Thing is I used to crank these things out daily. If I had changed my wicked Modus Operendi to a weekly affront albeit polished with affront wax (and maybe some behind wax), whittled into the shape of something recognizable, maybe all dolled up with Sunday-go-to-Box language, I wouldn’t feel the tug towards apology.
It’s not like my apologies are very sincere otherwise this thing that aspires to one day be a paragraph would be apologizing for the apologies. Yes, that’s as far snark-ward as the drools bus travels; it stops just shy of smart ass apologies for the previous insincere apologies. The fifty two entry year would use the word disingenuous in this nascent sentence.
Talk Nascent to me, baby.
I told a story out-loud last night that I haven’t told in a long time. The story would make objective sense to anyone, rambling around in a circle sense, but anyone who’s heard one of my tales knows well enough to either grab a pillow or a door knob. No double entendre intended but I don’t suspect that to dissuade you lot.
Yes, the story is broad, the point of it and the getting of said point was tailored made to fit. I mean it was tailor made as it was occurring, lo these many moons, and I could retell it, I reckon, I shant. Like many of my real life adventures the one story is like the ring master; to his right a dancing bear, left a fiery sword swallower and behind him either a cream pie or a horse pie. Even in the past tense my tales always seem to still be in progress, that’s just the nature of nonfiction; the protagonist has yet to meet his reward (heh, that’s optimistic).
Whereas I’m hardly smug, I am pretty satisfied with where the story has brought me to date, though it feels a bit like Spielberg is directing; Yes it looked like the pecker-headed alien was dead. He wasn’t. Sorry, didn’t mean to spoil Schindlers list for ya.
Word to the wise (like I’d even know how to pronounce it)? Do not attempt talk to text with the letter ess. I don’t care how crisp your diction is, it will come out ass. I mean it will type ass where you said ess, though, after several experiments (many of which came out as Ass Period) I was able to get capital ess followed by the punctuation commonly referred to in English as a period. I’m not sure what an ass period is but I’m sure when they advertise for the product, likely with wings, there will be a couple running on a beach with a dog, probably a collie. Just once I’d like to see an erectile dysfunction or woman’s hygiene product advertised without a beach or a dog or both. I understand with ED you don’t want sand on a limp member but I’d sure like to know why the dog in the after video. No, I guess, I wouldn’t.

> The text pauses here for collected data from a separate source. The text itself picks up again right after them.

Relaxed structures: HfGeO4

In HfGeO4, one Hf atom in 4 was replaced by Mn, Sr or Ru. All runs used one cell of 24 atoms, in which the atoms and the lattice relaxed.

HfGeO4 (I41/a), relaxed in HSEsol:
{"group": "I4_1/a", "origin": 2, "cell": {"a": 4.821, "c": 10.408}, "sites": [["Ge", "4a", 0, 0.25, 0.125], ["Hf", "4b", 0, 0.25, 0.625], ["O", "16f", 0.1721, 0.0177, 0.7924]]}

Mn substituting for Hf in HfGeO4 (I41/a), 1 in 4, spin-polarized, relaxed in r2SCAN:
24
Lattice="-2.3686 -2.4115 -5.3011 -2.3686 -2.4115 5.3011 -4.7834 4.8694 0" pbc="T T T"
O -3.435 -0.775 -4.454
O -6.01 0.964 -4.367
Ge -4.749 -2.4 -2.56
Hf -7.14 0.035 -2.644
Ge -4.772 2.446 -2.622
O -3.82 -1.004 -1.87
O -5.618 1.17 -1.749
O -6.229 -1.092 -0.884
O -8.052 1.162 -0.884
O -1.509 -1.239 -0.772
O -3.252 1.263 -0.772
Ge -7.129 -2.3 0.025
Hf -0.094 -0.053 -0.018
Hf -4.666 0.076 -0.018
Ge -7.152 2.369 0.025
O -3.694 -1.613 0.847
O -5.902 1.518 0.934
O -5.831 -0.869 1.818
O -1.125 -0.839 1.808
O -8.45 0.939 1.818
O -3.636 0.862 1.808
Mn -4.749 -2.4 2.245
O -3.309 -1.384 3.431
O -6.294 1.311 3.552

Mn substituting for Hf in HfGeO4 (I41/a), 1 in 4, spin-polarized, relaxed in PBEsol:
24
Lattice="-2.3653 -2.4099 -5.2767 -2.3653 -2.4099 5.2767 -4.7806 4.87 0" pbc="T T T"
O -3.426 -0.784 -4.426
O -6.003 0.982 -4.33
Hf -7.133 0.038 -2.634
Ge -4.768 2.448 -2.604
Ge -4.743 -2.397 -2.532
O -3.798 -0.984 -1.858
O -5.624 1.165 -1.726
O -6.202 -1.099 -0.899
O -8.065 1.174 -0.899
O -1.49 -1.252 -0.788
O -3.266 1.277 -0.788
Ge -7.12 -2.295 0.031
Hf -0.097 -0.052 -0.015
Hf -4.658 0.077 -0.015
Ge -7.147 2.37 0.031
O -3.694 -1.601 0.85
O -5.899 1.503 0.947
O -5.82 -0.878 1.796
O -1.126 -0.848 1.788
O -3.629 0.873 1.788
O -8.447 0.954 1.796
Mn -4.743 -2.397 2.241
O -3.323 -1.401 3.419
O -6.278 1.32 3.551

Mn substituting for Hf in HfGeO4 (I41/a), 1 in 4, spin-polarized, relaxed in r2SCAN+rVV10:
24
Lattice="-2.3647 -2.4077 -5.2763 -2.3647 -2.4077 5.2763 -4.7716 4.8579 0" pbc="T T T"
O -3.428 -0.775 -4.429
O -5.996 0.958 -4.343
Hf -7.126 0.032 -2.632
Ge -4.761 2.44 -2.607
Ge -4.74 -2.397 -2.544
O -3.812 -1.001 -1.858
O -5.608 1.166 -1.735
O -6.213 -1.097 -0.885
O -8.038 1.161 -0.885
O -1.507 -1.235 -0.78
O -3.244 1.256 -0.78
Ge -7.116 -2.302 0.023
Hf -0.094 -0.051 -0.017
Hf -4.657 0.072 -0.017
Ge -7.135 2.366 0.023
O -3.687 -1.611 0.847
O -5.891 1.513 0.933
O -5.818 -0.868 1.808
O -1.125 -0.839 1.794
O -8.434 0.932 1.808
O -3.625 0.86 1.794
Mn -4.74 -2.397 2.245
O -3.304 -1.385 3.419
O -6.278 1.305 3.542

Mn substituting for Hf in HfGeO4 (I41/a), 1 in 4, spin-polarized, relaxed in HSE06:
24
Lattice="-2.3651 -2.4095 -5.2992 -2.3651 -2.4095 5.2992 -4.7776 4.8666 0" pbc="T T T"
O -3.425 -0.766 -4.451
O -5.999 0.966 -4.362
Ge -4.742 -2.398 -2.561
Hf -7.131 0.036 -2.643
Ge -4.766 2.445 -2.62
O -3.813 -1.005 -1.876
O -5.61 1.173 -1.747
O -6.22 -1.091 -0.883
O -8.041 1.162 -0.883
O -1.507 -1.244 -0.764
O -3.247 1.267 -0.764
Ge -7.12 -2.292 0.027
Hf -0.095 -0.055 -0.02
Hf -4.659 0.079 -0.02
Ge -7.142 2.364 0.027
O -3.694 -1.619 0.848
O -5.897 1.515 0.937
O -5.825 -0.872 1.819
O -1.124 -0.837 1.806
O -8.437 0.944 1.819
O -3.63 0.86 1.806
Mn -4.742 -2.398 2.23
O -3.306 -1.381 3.424
O -6.287 1.308 3.552

Mn substituting for Hf in HfGeO4 (I41/a), 1 in 4, spin-polarized, relaxed in HSEsol:
24
Lattice="-2.3501 -2.3954 -5.239 -2.3501 -2.3954 5.239 -4.7405 4.8313 0" pbc="T T T"
O -3.401 -0.763 -4.393
O -5.953 0.956 -4.305
Hf -7.081 0.03 -2.614
Ge -4.73 2.426 -2.586
Ge -4.71 -2.385 -2.523
O -3.782 -0.996 -1.85
O -5.573 1.161 -1.717
O -6.17 -1.096 -0.884
O -7.991 1.157 -0.884
O -1.496 -1.236 -0.773
O -3.225 1.257 -0.773
Ge -7.072 -2.287 0.024
Hf -0.095 -0.052 -0.018
Hf -4.626 0.072 -0.018
Ge -7.089 2.348 0.024
O -3.67 -1.612 0.846
O -5.858 1.5 0.934
O -5.781 -0.87 1.795
O -1.122 -0.833 1.777
O -8.38 0.931 1.795
O -3.599 0.853 1.777
Mn -4.71 -2.385 2.218
O -3.288 -1.379 3.389
O -6.238 1.295 3.522

Sr substituting for Hf in HfGeO4 (I41/a), 1 in 4, spin-polarized, relaxed in r2SCAN:
24
Lattice="-2.4734 -2.4389 -5.435 -2.4734 -2.4389 5.435 -4.9633 4.8941 0" pbc="T T T"
O -3.788 -0.932 -4.584
O -6.373 0.81 -4.566
Ge -4.951 -2.435 -2.71
Sr -2.478 0.004 -2.698
O -5.774 1.088 -1.932
O -4.246 -1.243 -1.632
O -6.689 -1.082 -0.883
O -8.176 1.107 -0.883
O -1.461 -1.248 -0.81
O -3.494 1.256 -0.81
Hf -4.908 -0.044 -0.008
Ge -7.393 2.449 0.017
Ge -2.525 2.453 0.017
O -3.641 -1.499 0.851
O -6.019 1.653 0.869
O -6.223 -0.695 1.612
O -8.642 0.719 1.612
O -1.104 -0.802 1.919
O -3.851 0.81 1.919
Ge -7.433 0.012 2.69
Hf -4.959 2.451 2.712
O -6.617 1.376 3.503
O -3.182 -1.188 3.803
Hf -2.521 -2.387 5.427

Sr substituting for Hf in HfGeO4 (I41/a), 1 in 4, spin-polarized, relaxed in PBEsol:
24
Lattice="-2.4726 -2.4415 -5.3701 -2.4726 -2.4415 5.3701 -4.9688 4.9065 0" pbc="T T T"
O -3.804 -0.964 -4.514
O -6.368 0.825 -4.491
Sr -2.479 0.006 -2.666
O -5.785 1.08 -1.879
O -4.232 -1.243 -1.61
O -6.672 -1.081 -0.888
O -8.199 1.116 -0.888
O -1.442 -1.272 -0.832
O -3.515 1.283 -0.832
Hf -4.928 -0.023 -0.009
Ge -7.402 2.449 0.017
Ge -2.524 2.469 0.017
O -3.626 -1.466 0.857
O -6.031 1.652 0.879
O -6.231 -0.716 1.595
O -8.64 0.751 1.595
O -1.088 -0.808 1.873
O -3.869 0.819 1.873
Ge -7.436 0.018 2.683
Ge -2.479 0.006 2.669
Hf -4.963 2.459 2.679
O -6.613 1.397 3.491
O -3.198 -1.186 3.76
Hf -2.501 -2.407 5.361

Sr substituting for Hf in HfGeO4 (I41/a), 1 in 4, spin-polarized, relaxed in r2SCAN+rVV10:
24
Lattice="-2.4693 -2.4344 -5.4029 -2.4693 -2.4344 5.4029 -4.9543 4.8844 0" pbc="T T T"
O -3.788 -0.938 -4.548
O -6.358 0.81 -4.536
Sr -2.473 0.004 -2.683
O -5.764 1.078 -1.91
O -4.232 -1.247 -1.62
O -6.672 -1.08 -0.881
O -8.167 1.104 -0.881
O -1.455 -1.256 -0.819
O -3.492 1.264 -0.819
Hf -4.903 -0.039 -0.01
Ge -7.385 2.442 0.014
Ge -2.516 2.451 0.014
O -3.628 -1.489 0.855
O -6.012 1.648 0.867
O -6.215 -0.694 1.606
O -8.625 0.717 1.606
O -1.099 -0.802 1.899
O -3.848 0.81 1.899
Ge -7.42 0.012 2.69
Ge -2.473 0.004 2.698
Hf -4.95 2.446 2.697
O -6.606 1.38 3.493
O -3.184 -1.18 3.783
Hf -2.513 -2.387 5.393

Sr substituting for Hf in HfGeO4 (I41/a), 1 in 4, spin-polarized, relaxed in HSEsol:
24
Lattice="-2.449 -2.4163 -5.401 -2.449 -2.4163 5.401 -4.9224 4.8568 0" pbc="T T T"
O -6.348 0.791 -4.55
O -3.764 -0.917 -4.531
Ge -4.904 -2.41 -2.695
Sr -2.455 0.006 -2.677
O -5.724 1.086 -1.932
O -4.212 -1.246 -1.597
O -6.66 -1.022 -0.866
O -8.07 1.058 -0.866
O -1.458 -1.236 -0.813
O -3.453 1.248 -0.813
Hf -4.838 -0.041 -0.004
Hf -0.072 0.053 -0.004
Ge -7.327 2.444 0.027
Ge -2.506 2.425 0.027
O -3.595 -1.487 0.87
O -5.934 1.661 0.851
O -6.172 -0.685 1.573
O -8.558 0.721 1.573
O -1.094 -0.793 1.908
O -3.817 0.805 1.908
Ge -7.365 0.018 2.656
Hf -4.916 2.434 2.682
O -6.558 1.366 3.469
O -3.147 -1.158 3.804

Ru substituting for Hf in HfGeO4 (I41/a), 1 in 4, spin-polarized, relaxed in r2SCAN:
24
Lattice="-2.4465 -2.4129 -5.2703 -2.4465 -2.4129 5.2703 -4.8547 4.7868 0" pbc="T T T"
O -3.649 -0.931 -4.44
O -6.17 0.816 -4.42
Hf -7.311 -0.029 -2.631
Ru -2.437 -0.01 -2.33
O -4.066 -1.135 -1.777
O -5.722 1.113 -1.78
O -6.476 -1.133 -0.867
O -1.602 -1.103 -0.895
O -8.146 1.074 -0.867
O -3.272 1.083 -0.895
Hf -4.869 -4.779 0.013
Ge -7.308 -2.419 0.002
Ge -2.459 -2.426 0.002
Hf -4.898 -0.066 0.013
O -3.671 -1.501 0.83
O -6.005 1.538 0.85
O -5.983 -0.922 1.773
O -1.11 -0.854 1.757
O -3.763 0.835 1.757
O -8.639 0.864 1.773
Ge -2.437 -0.01 2.55
Ge -7.311 -0.029 2.595
O -3.255 -1.298 3.494
O -6.453 1.241 3.491

Ru substituting for Hf in HfGeO4 (I41/a), 1 in 4, spin-polarized, relaxed in PBEsol:
24
Lattice="-2.4447 -2.4109 -5.2481 -2.4447 -2.4109 5.2481 -4.8539 4.7857 0" pbc="T T T"
O -3.663 -0.951 -4.404
O -6.16 0.839 -4.382
Hf -7.308 -0.027 -2.616
Ru -2.436 -0.009 -2.314
O -4.049 -1.133 -1.761
O -5.73 1.118 -1.758
O -6.46 -1.125 -0.873
O -1.587 -1.103 -0.904
O -8.155 1.07 -0.873
O -3.285 1.085 -0.904
Hf -4.872 -4.779 0.008
Ge -7.304 -2.412 -0.001
Hf -4.889 -0.061 0.008
Ge -7.311 2.358 -0.001
O -3.653 -1.478 0.844
O -6.01 1.517 0.866
O -1.1 -0.867 1.736
O -3.772 0.849 1.736
O -5.963 -0.942 1.761
O -8.652 0.888 1.761
Ge -2.436 -0.009 2.522
Ge -7.308 -0.027 2.571
O -3.267 -1.296 3.487
O -6.44 1.239 3.49

Ru substituting for Hf in HfGeO4 (I41/a), 1 in 4, spin-polarized, relaxed in r2SCAN+rVV10:
24
Lattice="-2.4407 -2.4074 -5.2477 -2.4407 -2.4074 5.2477 -4.8457 4.7787 0" pbc="T T T"
O -3.64 -0.926 -4.411
O -6.155 0.819 -4.396
Hf -7.295 -0.027 -2.62
Ru -2.432 -0.009 -2.33
O -4.055 -1.134 -1.765
O -5.71 1.113 -1.768
O -6.461 -1.13 -0.867
O -1.597 -1.102 -0.894
O -8.13 1.075 -0.867
O -3.267 1.084 -0.894
Hf -4.859 -4.77 0.011
Ge -7.291 -2.413 0.002
Ge -2.454 -2.42 0.002
Hf -4.886 -0.062 0.011
O -3.664 -1.499 0.837
O -5.995 1.534 0.852
O -1.108 -0.854 1.745
O -3.755 0.836 1.745
O -5.968 -0.92 1.762
O -8.622 0.866 1.762
Ge -2.432 -0.009 2.538
Ge -7.295 -0.027 2.583
O -3.249 -1.292 3.483
O -6.44 1.24 3.48

Ru substituting for Hf in HfGeO4 (I41/a), 1 in 4, spin-polarized, relaxed in HSE06:
24
Lattice="-2.4441 -2.4078 -5.2699 -2.4441 -2.4078 5.2699 -4.8477 4.7746 0" pbc="T T T"
O -3.65 -0.932 -4.448
O -6.158 0.816 -4.417
Hf -7.302 -0.031 -2.628
Ru -2.434 -0.01 -2.319
O -4.055 -1.129 -1.787
O -5.717 1.114 -1.775
O -6.468 -1.137 -0.867
O -1.605 -1.094 -0.9
O -8.136 1.075 -0.867
O -3.263 1.073 -0.9
Hf -4.864 -4.765 0.015
Ge -7.304 -2.418 -0.001
Hf -4.892 -0.071 0.015
Ge -7.3 2.357 -0.001
O -3.662 -1.496 0.822
O -6.002 1.53 0.853
O -5.972 -0.93 1.786
O -1.112 -0.854 1.755
O -3.756 0.833 1.755
O -8.632 0.869 1.786
Ge -2.434 -0.01 2.548
Ge -7.302 -0.031 2.595
O -3.257 -1.299 3.483
O -6.443 1.232 3.495

Ru substituting for Hf in HfGeO4 (I41/a), 1 in 4, spin-polarized, relaxed in HSEsol:
24
Lattice="-2.4258 -2.3906 -5.2124 -2.4258 -2.3906 5.2124 -4.8176 4.7469 0" pbc="T T T"
O -3.624 -0.922 -4.382
O -6.11 0.82 -4.358
Hf -7.252 -0.026 -2.6
Ru -2.417 -0.009 -2.313
O -4.022 -1.122 -1.761
O -5.678 1.112 -1.747
O -6.42 -1.127 -0.865
O -1.593 -1.087 -0.896
O -8.083 1.075 -0.865
O -3.242 1.07 -0.896
Hf -4.831 -4.735 0.012
Ge -7.252 -2.4 0
Ge -2.435 -2.398 0
Hf -4.856 -0.063 0.012
O -3.636 -1.486 0.831
O -5.968 1.519 0.854
O -1.105 -0.851 1.727
O -3.729 0.834 1.727
O -5.928 -0.921 1.761
O -8.576 0.87 1.761
Ge -2.417 -0.009 2.518
Ge -7.252 -0.026 2.563
O -3.239 -1.286 3.452
O -6.4 1.227 3.465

I’d have the same concern with feminine hygiene products but I can’t figure out how to voice that concerns that wouldn’t involve a few more insincere apologies.
The voice commands remind me of the old software Dragon Naturally Speaking. I think IBM bought it but that it was originally released under the Barnum and Bailey brand. Those ads needed a dog. A dog can type better than Naturally Speaking. Naturally Speaking was the whoopee cushion of the digital age.
Um, I’m going to walk backwards and trail off … Haredawg Drools is probably real sorry. Sure he is.